2010 AMC 12B Problems/Problem 13

Revision as of 23:26, 6 April 2010 by Imsobadatmath (talk | contribs) (Solution)

Problem

In $\triangle ABC$, $\cos(2A-B)+\sin(A+B)=2$ and $AB=4$. What is $BC$?

$\textbf{(A)}\ \sqrt{2} \qquad \textbf{(B)}\ \sqrt{3} \qquad \textbf{(C)}\ 2 \qquad \textbf{(D)}\ 2\sqrt{2} \qquad \textbf{(E)}\ 2\sqrt{3}$

Solution

We note that $-1$ $\le$ $\sin x$ $\le$ $1$ and $-1$ $\le$ $\cos x$ $\le$ $1$. Therefore, there is no other way to satisfy this equation other than making both $\cos(2A-B)=1$ and $\sin(A+B)=1$, since any other way would cause one of these values to become greater than 1, which contradicts our previous statement.
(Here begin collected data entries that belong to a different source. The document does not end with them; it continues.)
Ru 4.07 8.608 10.276
Ru 6.781 8.615 10.287
Ru -2.712 10.945 10.278
Ru 0.001 10.939 10.27
Ru -5.42 10.951 10.281
Ru 2.711 10.972 10.28
Ru 5.416 10.957 10.286
Ru 1.329 0.812 12.332
Ru 4.058 0.809 12.331
Ru 12.183 0.775 12.344
Ru -0.022 3.107 12.337
Ru 2.714 3.082 12.346
Ru 8.143 3.187 12.333
Ru 10.882 3.156 12.329
Ru -1.363 5.438 12.326
Ru 9.505 5.447 12.339
Ru 6.785 5.49 12.311
Ru -0.004 7.842 12.343
Ru 5.424 7.841 12.334
Ru 1.351 10.149 12.317
Ru -1.298 10.184 12.346
Ru 4.062 10.222 12.332
Ru 6.693 0.713 12.356
Ru 5.476 3.112 12.412
Ru 1.322 5.444 12.425
Ru 4.099 5.462 12.359
Ru -2.69 7.802 12.369
Ru 8.107 7.809 12.366
Ru 2.726 7.853 12.37
Ru -4.059 10.226 12.426
Ru 6.726 10.2 12.357
Ru 9.496 0.787 12.46
N 7.938 1.586 13.64
N 7.595 2.71 14.352
O 6.213 2.893 14.351
C 1.445 6.984 14.412
C -5.344 9.37 14.402
C 2.617 4.822 14.451
C 3.904 5.49 14.501
C 3.923 6.931 14.473
C -4.038 7.259 14.482
C 2.703 7.694 14.511
C 8.237 7.924 14.504
C -2.816 8.014 14.517
C -2.889 9.462 14.47
H 4.207 0.867 14.569
H 0.138 2.943 14.642
C 1.365 5.54 14.574
C -4.143 10.172 14.575
H 2.616 3.756 14.725
H 0.547 7.555 14.703
H 7.261 9.862 14.682
H 9.549 6.202 14.782
H 4.85 7.442 14.772
H -1.975 10.005 14.753
H 1.694 0.335 14.908
H 4.757 4.942 14.912
H -0.745 5.345 14.916
H 7.384 7.405 14.948
H 2.714 8.701 14.933
H -1.928 7.554 14.957
C 0.2 5.007 15.394
C -4.28 11.46 15.373
C 3.754 0.56 15.54
C 0.145 3.502 15.604
H 4.544 0.032 16.095
H 3.534 1.495 16.075
H -0.776 3.217 16.132
H 1.006 3.132 16.182
H 0.237 5.502 16.384
H -4.657 11.185 16.378

A slab (C16H20N2ORu100), relaxed in rev-vdW-DF2 with the first 50 atoms held:
139
Lattice="13.5531 0 0 -6.7765 11.7373 0 0 0 25" pbc="T T F"
Ru 0 1.565 6
Ru 2.711 1.565 6
Ru 5.421 1.565 6
Ru 8.132 1.565 6
Ru 10.842 1.565 6
Ru -1.355 3.912 6
Ru 1.355 3.912 6
Ru 4.066 3.912 6
Ru 6.777 3.912 6
Ru 9.487 3.912 6
Ru -2.711 6.26 6
Ru 0 6.26 6
Ru 2.711 6.26 6
Ru 5.421 6.26 6
Ru 8.132 6.26 6
Ru -4.066 8.607 6
Ru -1.355 8.607 6
Ru 1.355 8.607 6
Ru 4.066 8.607 6
Ru 6.776 8.607 6
Ru -5.421 10.955 6
Ru -2.711 10.955 6
Ru 0 10.955 6
Ru 2.711 10.955 6
Ru 5.421 10.955 6
Ru 1.355 0.782 8.138
Ru 4.066 0.782 8.138
Ru 6.777 0.782 8.138
Ru 9.487 0.782 8.138
Ru 12.198 0.782 8.138
Ru 0 3.13 8.138
Ru 2.711 3.13 8.138
Ru 5.421 3.13 8.138
Ru 8.132 3.13 8.138
Ru 10.843 3.13 8.138
Ru -1.355 5.477 8.138
Ru 1.355 5.477 8.138
Ru 4.066 5.477 8.138
Ru 6.777 5.477 8.138
Ru 9.487 5.477 8.138
Ru -2.711 7.825 8.138
Ru 0 7.825 8.138
Ru 2.711 7.825 8.138
Ru 5.421 7.825 8.138
Ru 8.132 7.825 8.138
Ru -4.066 10.172 8.138
Ru -1.355 10.172 8.138
Ru 1.355 10.172 8.138
Ru 4.066 10.172 8.138
Ru 6.777 10.172 8.138
Ru 8.132 1.554 10.233
Ru -2.708 6.265 10.241
Ru -0.002 1.566 10.279
Ru 2.707 1.567 10.275
Ru 5.421 1.568 10.286
Ru 10.83 1.556 10.306
Ru -1.354 3.906 10.272
Ru 1.356 3.91 10.268
Ru 4.069 3.911 10.288
Ru 6.769 3.92 10.269
Ru 9.504 3.915 10.268
Ru 0.003 6.26 10.273
Ru 2.72 6.256 10.269
Ru 5.416 6.264 10.264
Ru 8.136 6.266 10.271
Ru -4.063 8.606 10.283
Ru -1.362 8.594 10.279
Ru 1.359 8.595 10.29
Ru 4.059 8.612 10.265
Ru 6.781 8.613 10.284
Ru -0.002 10.941 10.271
Ru -5.426 10.964 10.277
Ru -2.714 10.953 10.261
Ru 2.714 10.967 10.296
Ru 5.416 10.951 10.278
Ru 1.336 0.79 12.342
Ru 4.058 0.768 12.333
Ru 12.193 0.784 12.348
Ru 0.035 3.104 12.329
Ru 2.709 3.087 12.332
Ru 10.888 3.111 12.344
Ru 8.129 3.169 12.316
Ru 1.367 5.449 12.313
Ru 6.77 5.495 12.311
Ru 0.002 7.854 12.34
Ru 8.128 7.861 12.333
Ru 1.332 10.136 12.325
Ru -4.074 10.216 12.336
Ru -1.337 10.198 12.329
Ru 4.059 10.216 12.333
Ru 6.801 10.201 12.327
Ru 6.691 0.71 12.363
Ru 9.491 0.779 12.441
Ru 5.461 3.089 12.413
Ru 4.069 5.426 12.43
Ru -1.327 5.456 12.362
Ru 9.475 5.474 12.351
Ru 2.675 7.83 12.441
Ru -2.721 7.867 12.427
Ru 5.467 7.864 12.419
N 7.951 1.581 13.641
N 7.613 2.717 14.338
O 6.235 2.89 14.359
C -1.444 6.944 14.425
C 10.737 4.874 14.455
C -1.515 5.501 14.501
C 9.537 5.663 14.496
C 4.889 5.803 14.497
C 2.683 6.959 14.526
C -3.896 7.111 14.462
C 5.559 7.104 14.506
C 3.329 8.237 14.532
C 4.787 8.31 14.518
C 3.458 5.711 14.56
C -2.622 7.782 14.583
H -4.159 10.209 14.615
H 10.661 3.816 14.746
H -0.492 7.412 14.724
H 8.767 7.688 14.751
H -0.682 4.948 14.943
H 5.46 4.938 14.858
H 8.629 5.207 14.901
H 1.67 6.906 14.938
H 6.571 7.137 14.917
H 2.786 9.095 14.937
H 5.25 9.22 14.908
H -1.645 9.664 14.925
H 3.37 3.606 15.014
H 1.792 4.405 14.974
C 2.843 4.535 15.296
C -2.451 9.059 15.391
C -3.69 9.917 15.583
H -3.435 10.858 16.091
H -4.468 9.406 16.172
H -2.067 8.768 16.389
C 2.905 4.723 16.818
H 2.381 5.641 17.128
H 3.948 4.796 17.159
H 2.436 3.872 17.332

A slab (C16H20N2ORu100), relaxed in rev-vdW-DF2 with the first 50 atoms held:
139
Lattice="13.5531 0 0 -6.7765 11.7373 0 0 0 25" pbc="T T F"
Ru 0 1.565 6
Ru 2.711 1.565 6
Ru 5.421 1.565 6
Ru 8.132 1.565 6
Ru 10.842 1.565 6
Ru -1.355 3.912 6
Ru 1.355 3.912 6
Ru 4.066 3.912 6
Ru 6.777 3.912 6
Ru 9.487 3.912 6
Ru -2.711 6.26 6
Ru 0 6.26 6
Ru 2.711 6.26 6
Ru 5.421 6.26 6
Ru 8.132 6.26 6
Ru -4.066 8.607 6
Ru -1.355 8.607 6
Ru 1.355 8.607 6
Ru 4.066 8.607 6
Ru 6.776 8.607 6
Ru -5.421 10.955 6
Ru -2.711 10.955 6
Ru 0 10.955 6
Ru 2.711 10.955 6
Ru 5.421 10.955 6
Ru 1.355 0.782 8.138
Ru 4.066 0.782 8.138
Ru 6.777 0.782 8.138
Ru 9.487 0.782 8.138
Ru 12.198 0.782 8.138
Ru 0 3.13 8.138
Ru 2.711 3.13 8.138
Ru 5.421 3.13 8.138
Ru 8.132 3.13 8.138
Ru 10.843 3.13 8.138
Ru -1.355 5.477 8.138
Ru 1.355 5.477 8.138
Ru 4.066 5.477 8.138
Ru 6.777 5.477 8.138
Ru 9.487 5.477 8.138
Ru -2.711 7.825 8.138
Ru 0 7.825 8.138
Ru 2.711 7.825 8.138
Ru 5.421 7.825 8.138
Ru 8.132 7.825 8.138
Ru -4.066 10.172 8.138
Ru -1.355 10.172 8.138
Ru 1.355 10.172 8.138
Ru 4.066 10.172 8.138
Ru 6.777 10.172 8.138
Ru 6.775 8.606 10.243
Ru -0.001 10.956 10.246
Ru -0.001 1.567 10.266
Ru 2.71 1.568 10.286
Ru 5.421 1.562 10.28
Ru 8.134 1.562 10.279
Ru 10.844 1.566 10.286
Ru -1.353 3.911 10.273
Ru 1.352 3.912 10.273
Ru 4.066 3.916 10.282
Ru 6.777 3.913 10.277
Ru 9.489 3.914 10.28
Ru -2.712 6.26 10.266
Ru 0.001 6.254 10.283
Ru 2.712 6.259 10.267
Ru 5.427 6.263 10.276
Ru 8.128 6.26 10.274
Ru -4.064 8.609 10.262
Ru -1.35 8.601 10.277
Ru 1.352 8.601 10.277
Ru 4.067 8.608 10.266
Ru -5.418 10.952 10.272
Ru -2.708 10.958 10.289
Ru 2.707 10.958 10.289
Ru 5.42 10.95 10.279
Ru 1.363 0.816 12.33
Ru 12.188 0.814 12.331
Ru 0.001 3.126 12.341
Ru 2.714 3.131 12.34
Ru 10.843 3.134 12.343
Ru 5.405 3.169 12.333
Ru 8.148 3.176 12.331
Ru -1.362 5.481 12.341
Ru 1.357 5.476 12.339
Ru 4.035 5.455 12.331
Ru 9.522 5.456 12.332
Ru -2.703 7.785 12.322
Ru 0.003 7.766 12.348
Ru 2.698 7.787 12.322
Ru -4.065 10.183 12.334
Ru 4.062 10.184 12.342
Ru 4.016 0.806 12.355
Ru 6.785 0.832 12.411
Ru 9.535 0.808 12.353
Ru 6.779 5.434 12.351
Ru 5.382 7.802 12.406
Ru 8.162 7.807 12.368
Ru -1.383 10.149 12.367
Ru 1.377 10.153 12.37
Ru 6.781 10.207 12.372
C 6.71 7.168 14.435
C 5.454 9.288 14.433
C -1.292 11.724 14.419
C 7.944 0.085 14.454
C 5.431 7.841 14.545
C 7.966 7.886 14.509
C 7.933 9.328 14.479
C 0.018 9.619 14.48
C 6.686 10.044 14.519
C -1.26 10.28 14.509
C 1.243 10.373 14.512
C 6.686 0.79 14.553
H 4.535 0.477 14.693
H 8.848 0.643 14.746
H 6.73 6.102 14.718
H 4.533 9.821 14.724
H 0.056 8.562 14.775
H -4.715 9.874 14.781
H 5.74 2.687 14.909
H 8.832 7.382 14.943
H -2.115 9.756 14.943
H 6.663 11.052 14.938
H 7.505 2.713 15.04
H 4.246 6.101 14.979
H 3.335 7.611 14.961
H 2.128 9.917 14.963
C 6.61 2.109 15.285
C 4.299 7.165 15.284
O 1.932 0.976 15.893
N 2.403 2.07 15.927
N 2.862 3.109 15.92
C 6.492 1.925 16.803
C 4.447 7.267 16.807
H 5.589 1.352 17.064
H 5.381 6.792 17.143
H 4.467 8.318 17.135
H 7.363 1.384 17.204
H 6.433 2.9 17.31
H 3.609 6.765 17.312

A slab (C16H20N2ORu100), relaxed in rev-vdW-DF2 with the first 50 atoms held:
139
Lattice="13.5531 0 0 -6.7765 11.7373 0 0 0 27.5" pbc="T T F"
Ru 0 1.565 6
Ru 2.711 1.565 6
Ru 5.421 1.565 6
Ru 8.132 1.565 6
Ru 10.842 1.565 6
Ru -1.355 3.912 6
Ru 1.355 3.912 6
Ru 4.066 3.912 6
Ru 6.777 3.912 6
Ru 9.487 3.912 6
Ru -2.711 6.26 6
Ru 0 6.26 6
Ru 2.711 6.26 6
Ru 5.421 6.26 6
Ru 8.132 6.26 6
Ru -4.066 8.607 6
Ru -1.355 8.607 6
Ru 1.355 8.607 6
Ru 4.066 8.607 6
Ru 6.776 8.607 6
Ru -5.421 10.955 6
Ru -2.711 10.955 6
Ru 0 10.955 6
Ru 2.711 10.955 6
Ru 5.421 10.955 6
Ru 1.355 0.782 8.138
Ru 4.066 0.782 8.138
Ru 6.777 0.782 8.138
Ru 9.487 0.782 8.138
Ru 12.198 0.782 8.138
Ru 0 3.13 8.138
Ru 2.711 3.13 8.138
Ru 5.421 3.13 8.138
Ru 8.132 3.13 8.138
Ru 10.843 3.13 8.138
Ru -1.355 5.477 8.138
Ru 1.355 5.477 8.138
Ru 4.066 5.477 8.138
Ru 6.777 5.477 8.138
Ru 9.487 5.477 8.138
Ru -2.711 7.825 8.138
Ru 0 7.825 8.138
Ru 2.711 7.825 8.138
Ru 5.421 7.825 8.138
Ru 8.132 7.825 8.138
Ru -4.066 10.172 8.138
Ru -1.355 10.172 8.138
Ru 1.355 10.172 8.138
Ru 4.066 10.172 8.138
Ru 6.777 10.172 8.138
Ru 4.065 3.911 10.245
Ru 5.418 10.958 10.242
Ru -0.005 1.56 10.268
Ru 2.715 1.567 10.288
Ru 5.415 1.566 10.281
Ru 8.129 1.567 10.277
Ru 10.842 1.56 10.277
Ru -1.36 3.911 10.268
Ru 1.347 3.915 10.278
Ru 6.77 3.913 10.28
Ru 9.482 3.914 10.281
Ru -2.712 6.261 10.271
Ru -0.007 6.263 10.282
Ru 2.703 6.259 10.276
Ru 5.424 6.251 10.288
Ru 8.135 6.258 10.286
Ru -4.066 8.606 10.263
Ru -1.358 8.607 10.273
Ru 1.355 8.61 10.267
Ru 4.064 8.603 10.258
Ru 6.773 8.606 10.272
Ru 0.001 10.948 10.278
Ru -5.424 10.959 10.276
Ru -2.708 10.954 10.285
Ru 2.715 10.958 10.274
Ru 4.063 0.729 12.349
Ru 6.812 0.747 12.333
Ru 1.372 0.773 12.345
Ru 9.453 0.803 12.341
Ru 8.17 3.123 12.333
Ru -0.025 3.159 12.326
Ru 10.838 3.168 12.335
Ru -1.353 5.482 12.335
Ru 1.304 5.507 12.345
Ru 9.486 5.48 12.34
Ru -2.714 7.824 12.341
Ru 0.007 7.828 12.34
Ru 2.669 7.838 12.322
Ru 5.43 7.819 12.328
Ru 8.156 7.799 12.328
Ru -4.023 10.16 12.328
Ru -1.35 10.164 12.341
Ru 1.334 10.152 12.331
Ru 12.186 0.83 12.43
Ru 2.683 3.119 12.365
Ru 5.463 3.088 12.438
Ru 4.059 5.512 12.363
Ru 6.821 5.507 12.361
Ru 4.045 10.153 12.37
Ru 6.811 10.151 12.362
C 5.39 4.672 14.4
C 6.751 11.699 14.398
C 11.074 0.084 14.472
C 4.284 2.481 14.472
C 2.978 3.122 14.505
C 2.914 4.559 14.475
C 4.113 5.353 14.501
C 5.424 9.607 14.481
C 6.709 10.254 14.505
C 4.205 10.372 14.512
C 12.336 0.778 14.578
C 5.509 3.236 14.589
H 0.934 0.435 14.678
H 6.767 0.658 14.682
H 10.698 3.123 14.654
H 6.284 5.264 14.674
H 10.166 0.635 14.756
H 4.313 1.421 14.763
H -0.316 2.712 14.835
H 1.969 5.038 14.766
H 5.38 8.551 14.781
H 7.634 3.083 14.867
H 4.072 6.353 14.941
H 7.569 9.725 14.923
H 3.309 9.924 14.95
H 2.149 2.573 14.958
C -1.061 2.071 15.361
C 6.708 2.74 15.38
C 6.781 1.241 15.628
C 11.224 2.874 15.603
H 7.72 0.981 16.141
H -2.096 3.833 16.086
H 5.944 0.878 16.243
H 10.505 2.331 16.237
H -0.606 1.819 16.34
H 6.699 3.264 16.356
N 1.295 9.374 18.246
N 0.226 9.757 18.22
O -0.891 10.166 18.193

From this we can easily conclude that $2A-B=0^{\circ}$ and $A+B=90^{\circ}$ and solving this system gives us $A=30^{\circ}$ and $B=60^{\circ}$. It is clear that $\triangle ABC$ is a $30^{\circ}-60^{\circ}-90^{\circ}$ triangle with $BC=2$ $\Longrightarrow$ $(C)$